Below are several records. Retype exactly those lines running from the one with "-2.62 eV atom⁻¹" through the one with "r2SCAN+rVV10 run on", end lines included, and no others.

(Stored items)
Segment Open

DFT results

compound  case  method  remark  adsorbate binding energy Eb (more negative = stronger binding) [eV]
RuCpEt(CO)2 adsorbed on dried amorphous SiO2, with strained, exposed Si and 1.4 free OH per nm²  molecularly adsorbed at 0.69 per nm²  r²SCAN+rVV10  this method missed its lab check; one small patch, and a learned potential made the glass; the surface is metastable, as it has a lower form  -0.88
AlMe2Cl adsorbed on hydroxylated MgO(111), with 13.1 bridging OH per nm²  molecularly adsorbed at 1.09 per nm²  r²SCAN+rVV10  not checked against measurements; counts from the monomer, though the vapour can be largely dimers  -2.06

[LAK on r2SCAN geometries] reduced-density amorphous InGaZnO4 (ρ = 5.24 g cm⁻³), O atom (bonded to 1 In, 1 Ga and 1 Zn at 1.85 to 2.01 Å), melt-quench model no. 6, without defects (remark: such values missed their lab check; a learned potential made the glass): oxygen-17 quadrupolar coupling C_Q = 4.49 MHz
[r²SCAN] amorphous mixed oxide of indium, gallium and zinc in the atomic proportions 1:3:2, O atom (bonded to 1 In and 2 Ga; 3.41 Å from the defect) at an O vacancy holding one H (charge +1; as H on metal; the missing O was bonded to 2 In, 1 Ga and 1 Zn; nearest metals Ga at 1.7 Å, In at 2.1 Å, In at 2.6 Å, Zn at 2.6 Å and Ga at 3.7 Å) (remark: such values missed their lab check; a learned potential made the glass): oxygen-17 quadrupolar coupling C_Q = 5.03 MHz, quadrupole asymmetry parameter η = 0.69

Compound  Symmetry  Theory  Result
monoclinic Tm2Fe2Si2C  No. 12  DFT-r2SCAN  average Bader charge of Tm 1.66 e; average Bader charge of Fe -0.19 e; average Bader charge of Si -0.73 e; average Bader charge of C -1.49 e
Sr3MnSnO7  I4mm  r²SCAN+U  formation energy per atom -2.62 eV atom⁻¹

First-principles data

| Formula | Symmetry | Case | Functional | Electron affinity χ [eV] |
|---|---|---|---|---|
| Al3Sb2P | Cmc2_1 | (100)-oriented surface, 12.5 Å slab | HSE06 | 3.74 |
| Hf2SSe2Te | Pm | two-dimensional structure, 1-layer-thick film | rev-vdW-DF2 | 5.03 |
Computed values

r2SCAN+rVV10 run on rhombohedral Ir1 S8 Sn3 in R-3m, No. 166, 193Ir Mössbauer effect finished: iridium isomer shift referenced to metallic iridium = -0.65 mm/s
r2SCAN meta-GGA run on orthorhombic Ga1 La1 Ni2 in Pmma, No. 51 finished: worst-axis resistivity scaling figure of merit ρ_0 × λ = 21.0 ×10⁻¹⁶ Ω m²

crystal	space group	functional	remark	net magnetic moment [μB/atom]
Nb2TiInO6	P63/mcm, no. 193	DFT-r2SCAN	-	0.00
Sn2Ga2GeO3N4	P63/mmc, no. 194	DFT-r2SCAN	-	0.00
GaNaK2Sb2	Ibam, no. 72	r²SCAN+rVV10	-	0.00
TlOsPr4	F-43m, no. 216	DFT-r2SCAN	4f moments left out	0.00
LiB2C2	P-3m1	optB86b-vdW	-	0.00
Ti2ScB4C	R-3m, no. 166	DFT-r2SCAN	-	0.00
PtRh2Ba8	C2/m, no. 12	r²SCAN+rVV10	-	0.00
Li4H2Te3	P-3m1, no. 164	r²SCAN+D4	-	0.00
InPtLi2	F-43m, no. 216	DFT-PBEsol	-	0.00
AlCoB2O6	C2/c, no. 15	r²SCAN+U	-	0.00
IrAl2	Fm-3m	rev-vdW-DF2	-	0.00
Tm2W3O12	Pba2	r²SCANh	4f moments left out	0.00
Ti2PbSrO6	I4mm, no. 107	r²SCAN+rVV10	-	0.00
RuFe3O6	R3, no. 146	DFT-r2SCAN	-	0.40
Lu2PdSi3	Pmma	DFT-r2SCAN	-	0.00
AlSbO4	P21/c, no. 14	DFT-r2SCAN	-	0.00
Pr3Ge2Br	P-3m1	r²SCAN+rVV10	4f moments left out	0.00
Th2Pa2SnN4Te	P4/mmm	DFT-r2SCAN	-	0.00
BeZr2B3	P6/mmm, no. 191	DFT-r2SCAN	-	0.00
Sc19Zr8N26	Fm-3m	DFT-r2SCAN	-	0.00
HfCdN2	I-42d, no. 122	r²SCAN+rVV10	-	0.00
Be2GeSiP4	I-4	r²SCAN+rVV10	-	0.00
Tb2OBr3	C2/m, no. 12	r²SCAN+rVV10	4f moments left out	0.00
GaP3N6	P1, no. 1	DFT-r2SCAN	-	0.00
ordered CsHg0.75Zn0.25InTe3	C2/c, no. 15	DFT-r2SCAN	-	0.00
BeMg3S4	P-43m, no. 215	HSEsol	-	0.00
TaVO4	I41md	r²SCAN+U	-	0.00
AlTlF4	P4/mmm, no. 123	rev-vdW-DF2	-	0.00
Au4W2Ta3Mg3	P4/mmm, no. 123	DFT-r2SCAN	-	0.00
Tl6ZnCs6Ge6	R-3m, no. 166	DFT-r2SCAN	-	0.00
ZnGa6SiAs8	F-43m	DFT-r2SCAN	-	0.00
Y2ZnGe3	P6/mmm	DFT-r2SCAN	-	0.00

First-principles data

cubic ZnS (100)/Bi$_2$GeO$_5$ (100) heterointerface by r²SCAN+rVV10 with HSE06 band edges → valence band lineup (film measured from the substrate) 1.84 eV, conduction band lineup (film measured from the substrate) 1.71 eV
NaF (100)/Cs$_2$HgO$_2$ (001) heterointerface by r²SCAN+rVV10 with HSE06 band edges → valence band lineup (film measured from the substrate) -3.01 eV, conduction band lineup (film measured from the substrate) 2.42 eV
KSbO$_3$–NaSbO$_3$ heterointerface (substrate: SrTiO$_3$(001)) by a dielectric-dependent hybrid with spin–orbit coupling (remark: this method failed a lab check: barrier for electrons) → conduction band lineup (second layer measured from the first layer) 1.64 eV
film of Pt$_3$Te$_4$ (0001) on NaH (100) by r²SCAN+rVV10 (remark: this method failed a lab check: work of separation) → W$_{sep}$ 0.287 J m⁻²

| formula | symmetry | system | theory | result |
|---|---|---|---|---|
| anti-CdI2-type Ti2O (10-11) surface | - | 11.4-Å-thick slab | r2SCAN meta-GGA | work function 3.48 eV |
| TeI | - | Cl substituting for I (2-fold site) in a sheet, 1 in 16 | HSE03 | electron affinity 4.52 eV |
| Te3Se | Im-3m | - | r2SCAN meta-GGA | energy of formation 0.13 eV per atom |
| Al2GaB3N6 | Cm | - | PET-OMat-S (machine-learned potential) | longitudinal speed of sound in a polycrystal 10.35 km/s; transverse speed of sound in a polycrystal 5.908 km/s; elastic Debye temperature 958.3 K |
| ZrSiC2 | P3m1 | - | DFT (PBEsol) | volume 13.1 Å³ per atom |
| AlP3O9 | Cc | - | PBE+D3 | computed band gap 5.69 eV |
| Ga2Te5 (100) surface | I4/m | 11.8-Å-thick slab | r2SCAN meta-GGA | electron affinity 4.45 eV |
| LiFe6Ge4 (0001) surface | R-3m | 19.1-Å-thick slab | DFT (PBEsol) | work function 4.90 eV |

* tantalum beryllium boride Ta₃BeB₅ (P6̄2m): r2SCAN meta-GGA mass density 11.98 g/cm3, energy above the convex hull of competing phases 16 meV per atom, cohesive energy Ec 7.24 eV/atom, total density of states (TDOS) at EF 0.20 per eV per atom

- B1 Mg1 Na1 O3 in #15: DFT (PBEsol) G$_{VRH}$ 33.66 GPa, Young's modulus E in the Hill approximation 90.77 GPa, polycrystalline Poisson's ratio ν (Hill average) 0.348, aggregate compressional wave velocity V$_{P}$ 7.014 km s⁻¹, S-wave velocity of the polycrystalline material 3.383 km s⁻¹
- intermetallic Mg$_{2}$AuIn in #25: PET-OMat-S (machine-learned potential) G$_{VRH}$ 13.87 GPa, Young's modulus E in the Hill approximation 38.31 GPa, polycrystalline Poisson's ratio ν (Hill average) 0.381, aggregate compressional wave velocity V$_{P}$ 3.185 km s⁻¹, S-wave velocity of the polycrystalline material 1.395 km s⁻¹, θ$_{D}$ from the mean sound velocity 170.0 K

Calculated properties

[PBEsol] Ni2AuInSb in P3m1, trigonal: formation enthalpy = -0.19 eV/atom
[r2SCAN+D3(BJ)] indium(III) telluride (In2Te3) in P-3m1, trigonal: electronic DOS in a window of about ±0.4 eV centered on the Fermi energy = 0.419 states/eV per atom
[PBEsol+DMFT] wolframite-type nickel molybdate, Te on the Mo site, 1 in 4 (remark: not the ground state): highest long-lived on-site d-electron moment in the paramagnetic (PM) phase = 1.831 μ_B, max. instantaneous d moment = 1.882 μ_B
[LDA] Co2ZrSi2 in I4/mmm: electronic DOS in a window of about ±0.4 eV centered on the Fermi energy = 0.581 states/eV per atom
[r2SCAN] Rb2AgRhCl6, (10-10) film, about 12 Å thick (on the ordered crystal's own axes), with Cs for the outermost Rb: ionization potential = 4.93 eV
[r2SCAN] V2RhGa in I4/mmm, tetragonal: electronic DOS in a window of about ±0.4 eV centered on the Fermi energy = 0.666 states/eV per atom
[r2SCAN+SOC] Ti2InN in R-3m, rhombohedral, (11-20) surface plane, 6.1 Å film: surface energy per unit area = 1.81 J m-2
[LDA] Nb2MoReSe8 in Pmm2, orthorhombic, In on the Mo site, 1 in 4: electronic DOS in a window of about ±0.4 eV centered on the Fermi energy = 0.486 states/eV per atom
[HSE06] BaRu2Ge2 in Fddd, orthorhombic, (010) surface plane, 10.5 Å film: work function Φ = 3.81 eV
[HSE06] HfTiSi in P4/nmm, tetragonal, (101) surface plane, 9.9 Å film: theoretical energy gap = 0.00 eV
[WC] ZrTa3C4 in Pmmm, orthorhombic, Hf on the Zr site, 1 in 4: electronic DOS in a window of about ±0.4 eV centered on the Fermi energy = 0.313 states/eV per atom
[rev-vdW-DF2] TaMo10 in C2/m, (110) surface, 4.1 Å film: electronic DOS in a window of about ±0.2 eV centered on the Fermi energy = 1.023 states/eV per atom
[LDA] MoPd12Au3 in P4/mmm: electronic DOS in a window of about ±0.4 eV centered on the Fermi energy = 1.105 states/eV per atom
[PBEsol] Sc3Zr in P6_3/mmc, hexagonal, (0001) surface plane, 7.6 Å film: theoretical energy gap = 0.00 eV
[r2SCAN+D3(BJ)-ATM] CaY2Rh9 in C2/m, monoclinic, neutral C interstitial, 36-atom cell: electronic DOS in a window of about ±0.4 eV centered on the Fermi energy = 0.861 states/eV per atom
[r2SCAN+SOC] L12 Pt3Sn in Pm-3m, Au substituting for Sn, 1 in 8: substitutional energy = 1.57 eV
[r2SCAN+rVV10] Ag3Sb in P6_3/mmc, hexagonal: formation enthalpy = 0.04 eV/atom; vs measured: Ag3Sb (Pmm2): formation enthalpy = 1.13 kJ/mol (powder, EMF of galvanic cells against temperature)
[r2SCAN+D3(BJ)+SOC] NbAu4 in I4/m, tetragonal, (101) surface plane, 10.5 Å film (remark: doubtful: it includes the strain energy of another functional's geometry): surface energy per unit area = 1.86 J m-2
[PBEsol] TiAu2Cu in P4/mmm, tetragonal, Pd on the Au site, 1 in 16: electronic DOS in a window of about ±0.4 eV centered on the Fermi energy = 0.689 states/eV per atom, spin polarisation near the Fermi level = 3.11 %, total spin magnetic moment of the cell = 4.567 μ_B, largest local magnetic moment (spin contribution) = 0.498 μ_B
[HSE06] SrPdGe3 in I4mm, tetragonal, Cu on the Pd site, 1 in 5: substitutional energy = 1.35 eV
[HSE06] Cu2Ga4P2SeS3 in C2: compression modulus = 79 GPa
[r2SCAN] ordered Ta0.5Nb1.5O5 in Pm, monoclinic: V/N = 17.2 Å^3/atom
[HSE03] titanium monoxide (TiO) in P-62m, hexagonal, Ag on the Ti site (3-fold site), 1 in 18: electronic DOS in a window of about ±0.4 eV centered on the Fermi energy = 0.204 states/eV per atom
[HSE06] Hf2ZnIn in P4/mmm, tetragonal, (110) surface plane, 8.5 Å film (remark: doubtful: it includes the strain energy of another functional's geometry): surface energy per unit area = 1.56 J m-2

Mn2RuPtP2 (Pmn21), (100) surface, 7.3 Å film; PBEsol; E_surf 1.72 J m-2
rhombohedral chromium tribromide, ultrathin sheet, 1 layer thick; LDA (VWN); maximum local spin moment 2.810 Bohr magnetons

DFT results

Within rev-vdW-DF2, the reaction Rh(CH2CHCHCH)(Cp)* → Rh(Cp)* + CH2CHCHCH* on Rh(111) is found to have a Rh-C distance in the transition state (breaking bond) of 2.63 Å, a magnitude of the transition state's imaginary frequency (rigid slab) of 87 cm-1, a net Bader charge on the adsorbate in the transition state of -0.02 e and a zero-point correction to the forward barrier of -0.04 eV.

DFT results

When trigonal Cd1 Cs1 I6 Sc1 [P312, No. 149] is calculated with HSE06, the incompressibility is 10 GPa. When orthorhombic Pd1 Pt1 Si2 Zr2 [Pmn21, No. 31] is calculated with PET-OMAD-S (machine-learned potential), the incompressibility is 168 GPa. When rhombohedral Fe1 K1 O6 Sc2 [R-3, No. 148] is calculated with CHGNet 0.3.0+D3(BJ) (machine-learned potential), the incompressibility is 89 GPa. When Li3ScAs2 [P-3m1] is calculated with PBEsol, the incompressibility is 61 GPa. We ran HSE06 on hexagonal Si5 Sr3 [P-62m, No. 189] and found that its incompressibility is 48 GPa. We ran PBEsol on tetragonal Ca1 Cu1 Ni1 P2 [I-4m2, No. 119] and found that its incompressibility is 121 GPa. When tetragonal B1 Ir1 Ni2 Zn1 [P4/mmm, No. 123] is calculated with PBEsol, the incompressibility is 215 GPa. When hexagonal B6 Nb2 Sc1 [P6/mmm, No. 191] is calculated with PET-OMat-S (machine-learned potential), the incompressibility is 238 GPa. When orthorhombic Ag2 In1 Sn1 [Amm2, No. 38] is calculated with SevenNet-l3i5 (machine-learned potential), the incompressibility is 58 GPa. When cubic Ag1 Pt1 Y2 [Fm-3m, No. 225] is calculated with PBEsol, the incompressibility is 99 GPa. We ran PBEsol on rhombohedral As2 Be1 Cs1 K2 Rb1 [R3m, No. 160] and found that its incompressibility is 16 GPa. We ran PBEsol+D3(BJ) on orthorhombic Bi1 Mg2 Sb1 Sr1 [Cmcm, No. 63] and found that its incompressibility is 42 GPa. When trigonal Mo2 S7 Se1 W2 [P3m1, No. 156] is calculated with rVV10, the incompressibility is 58 GPa. When tetragonal Al1 Cu1 Pt2 [I4/mmm, No. 139] is calculated with r2SCAN, the incompressibility is 220 GPa. When HfAgCu [I4mm] is calculated with PBEsol, the incompressibility is 144 GPa. When monoclinic P2 Sr3 [C2/m, No. 12] is calculated with PET-OMat-S (machine-learned potential), the incompressibility is 34 GPa. We ran PBEsol on RbCdIrBrCl5 [P1] and found that its incompressibility is 17 GPa. We ran HSE06 on orthorhombic In1 Mg1 Sc1 Zn1 [Pmmm, No. 47] and found that its incompressibility is 63 GPa. We ran PET-MAD-S 1.6 (machine-learned potential) on tetragonal Br2 Ca1 Cl2 Cs1 Rb1 [I4mm, No. 107] and found that its incompressibility is 18 GPa. We ran EAM (force field) on cubic Pd1 Ta3 [Pm-3n, No. 223] and found that its incompressibility is 178 GPa. When cubic Cd1 In1 Pd1 Ru1 [F-43m, No. 216] is calculated with PET-OMat-S (machine-learned potential), the incompressibility is 136 GPa. When W2GaP [P4mm] is calculated with HSEsol, the incompressibility is 206 GPa. We ran PET-OMat-S (machine-learned potential) on tetragonal In2 Pd3 W1 [P4/mmm, No. 123] and found that its incompressibility is 143 GPa. When cubic Al1 Mg1 Pt6 [Fm-3m, No. 225] is calculated with HISS, the incompressibility is 237 GPa. We ran SevenNet-l3i5 (machine-learned potential) on rhombohedral Au1 F6 Sb1 [R-3, No. 148] and found that its incompressibility is 9 GPa. We ran vdW-DF3-opt2 on cubic O8 Sr6 Zr1 [Fm-3m, No. 225] and found that its incompressibility is 92 GPa. When trigonal Cd2 Hg2 Se1 Te3 [P3m1, No. 156] is calculated with PET-OMat-S (machine-learned potential), the incompressibility is 35 GPa. When tetragonal Ag1 Ca1 Cu1 Si2 [I-4m2, No. 119] is calculated with HSE06, the incompressibility is 85 GPa. When rhombohedral Cu1 Ge2 La1 [R-3m, No. 166] is calculated with PBEsol, the incompressibility is 90 GPa. When triclinic Ta1 Ti1 W8 [P-1, No. 2] is calculated with EAM (force field), the incompressibility is 261 GPa. When tetragonal Fe1 P2 Rh1 Sr1 [I-4m2, No. 119] is calculated with optB88-vdW, the incompressibility is 94 GPa. We ran PBEsol on Ti3Cu2Zn [P4/mmm] and found that its incompressibility is 137 GPa.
Computed values

With HSE06+BSE, we obtain for Cl3F in #36 (under 4 GPa) a binding energy E_bind of the lowest momentum-direct exciton of 2.175 eV and an energy of the first bright exciton of 3.429 eV.
With hybrid DFT (HSE06), we obtain for gallium(III) telluride in #109 ((001) biaxial strain, ε∥ = +1.5%, ε⊥ = 0) a theoretical direct gap Eg,dir of 1.918 eV.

Segment Closed

Exercise answer
Sr3MnSnO7  I4mm  r²SCAN+U  formation energy per atom -2.62 eV atom⁻¹

First-principles data

| Formula | Symmetry | Case | Functional | Electron affinity χ [eV] |
|---|---|---|---|---|
| Al3Sb2P | Cmc2_1 | (100)-oriented surface, 12.5 Å slab | HSE06 | 3.74 |
| Hf2SSe2Te | Pm | two-dimensional structure, 1-layer-thick film | rev-vdW-DF2 | 5.03 |
Computed values

r2SCAN+rVV10 run on rhombohedral Ir1 S8 Sn3 in R-3m, No. 166, 193Ir Mössbauer effect finished: iridium isomer shift referenced to metallic iridium = -0.65 mm/s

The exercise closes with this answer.